What is Big Data?
Posted On: Nov 24, 2014
Big Data refers to data and information which is much larger in magnitude as compared to traditional kilobytes, megabytes, gigabytes or even terabytes. Big Data is all about petabytes (1000 terabytes), exabytes (1000 petabytes), zettabytes(1000 exabytes), yottabyte (1000 zettabytes) and so on.
In the data and information age, with the invent of powerful data storage and analysis mechanisms, businesses have greatly profited and are continuing to make valuable inferences with the help of archived data, thus the need of Big Data. Every byte of data is important and advancement in data processing engines has given way to Big Data. It’s not just about the magnitude of data, big data is about four dimensions, called the 4 V’s – Volume, Velocity, Variety, and Veracity.
Big Data is always large in volume, some petabytes to yottabytes in size. The problem is simple, although the storage capacities of hard drives has increased significantly over the years, but the access speeds, i.e. the rate at which data can be read from drives has not increased proportionately. The obvious way to reduce the time is to read from multiple disks at once. In order to store and retrieve large amount of data in less amount of time (that is increase the velocity of data fetching) a hybrid model is needed. For this purpose big data is stored in chunks, and processors work in parallel so that all the chunks of data can be fetched in less amount of time. Big Data processing techniques also include tools that can run and handle a wide variety of data, ranging from structured (tabular format, comma separated text etc), unstructured, and semi-structured data (audio\video stream). And the last dimension to big data is Veracity, which means a big data system must be smart enough to segregate useful data and junk, so that a decision can be made about which data must be kept and the rest discarded.

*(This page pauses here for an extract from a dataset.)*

We ran r2SCAN with the coupling to phonons on tetragonal ScZr4N4 [I4/m] and found that its Sommerfeld coefficient γ (r2SCAN, SOC-corrected where applicable) is 14.61 mJ/(mol K²). We ran r²SCAN on orthorhombic Ca3Pt3Al [Cmcm] and found that its mass density is 7.93 g/cm3, its formation energy with respect to competing phases is 23 meV/atom, its cohesive energy is 4.87 eV atom⁻¹ and its N(E_F) is 0.39 per eV per atom. When AgZnGaPo3 [Cm] is calculated with r2SCAN+rVV10, the shear modulus is 14 GPa and the elastic modulus is 39 GPa. We ran r²SCAN on tetragonal MgBeTe2 [I-42d] and found that its r2SCAN-BTE phonon thermal conductivity at 300 K, maximised over all directions is 16.73 W/m·K. We ran r2SCAN, for the best-conducting or the mean polarisation on hexagonal LiCaPb [P-6m2] (wavelength: 633, thickness: 10) (remark: above a zero of ε1 at 0.77 eV that is too damped to count) and found that its lowest plasmon excitation energy (polarization-averaged or polarized along the best-conducting direction) is 11.31 eV. We ran strained cells' stresses (r2SCAN+rVV10) on Rb2CuTaTe4 [Fddd] (temperature: 600, bands: hse06, carriers: electrons, doping: 19) and found that its longitudinal elastic modulus (AMSET input) is 27 GPa. We ran r2SCAN+U on monoclinic BaCrTeO6 [C2] (remark: without scattering by spins) and found that its a-axis lattice thermal conductivity κ_lat at 300 K (r2SCAN+U, phonon BTE) is 4.10 W/m·K, its lattice contribution to the thermal conductivity along b at 300 K (Peierls–Boltzmann equation, r2SCAN with a Hubbard U correction) is 4.03 W/m·K, its κ_ph ∥ c (300 K, BTE, r2SCAN with Hubbard U) is 2.30 W/m·K, its r2SCAN+U Boltzmann-transport lattice thermal conductivity κ_l along the highest-κ direction at 300 K is 4.11 W/m·K and its directionally averaged isotopically pure lattice thermal conductivity κ_lat at 300 K from the Boltzmann transport equation with r²SCAN+U is 3.49 W/m·K. When tetragonal CoPtSn4 [P4/mmm] is calculated with r²SCAN, the total magnetic moment per atom is 0.00 μB/atom. We ran HSE06 on pseudowollastonite-type SrSiO3 and found that its calculated lowest direct bandgap is 6.48 eV. When the (20-1) surface of monoclinic La2UTc2 [C2/c] is calculated with r2SCAN+rVV10, the work function φ is 3.32 eV. We ran the bands' velocities (r2SCAN, with PBEsol's spin-orbit correction) on hexagonal Hf5Ge3 [P6_3/mcm] and found that its ω_p (r2SCAN + SOC correction, if any) is 2.94 eV. When the (110) surface of cubic Ti3Al2O [P4_132] is calculated with r²SCAN, the surface energy is 2.05 J/m^2.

What may concern us in first place is hardware failure because as soon as we employ multiple segments of hardware, the probability that one may fail is high. A typical way of avoiding data loss is by replication, redundant copies of the data are kept in the system so that in case of failure, there is another copy available. Another concern is that most data analysis procedures need to be able to combine the data in some way, and data read from one of the hardware segments may need to be combined with the data from any of the other hardware. Various distributed systems allow data to be combined from multiple sources, but doing this appropriately is a bit difficult.
There are many Big Data programming models available today that have all the big data dimensions and can be utilized to solve above stated concerns.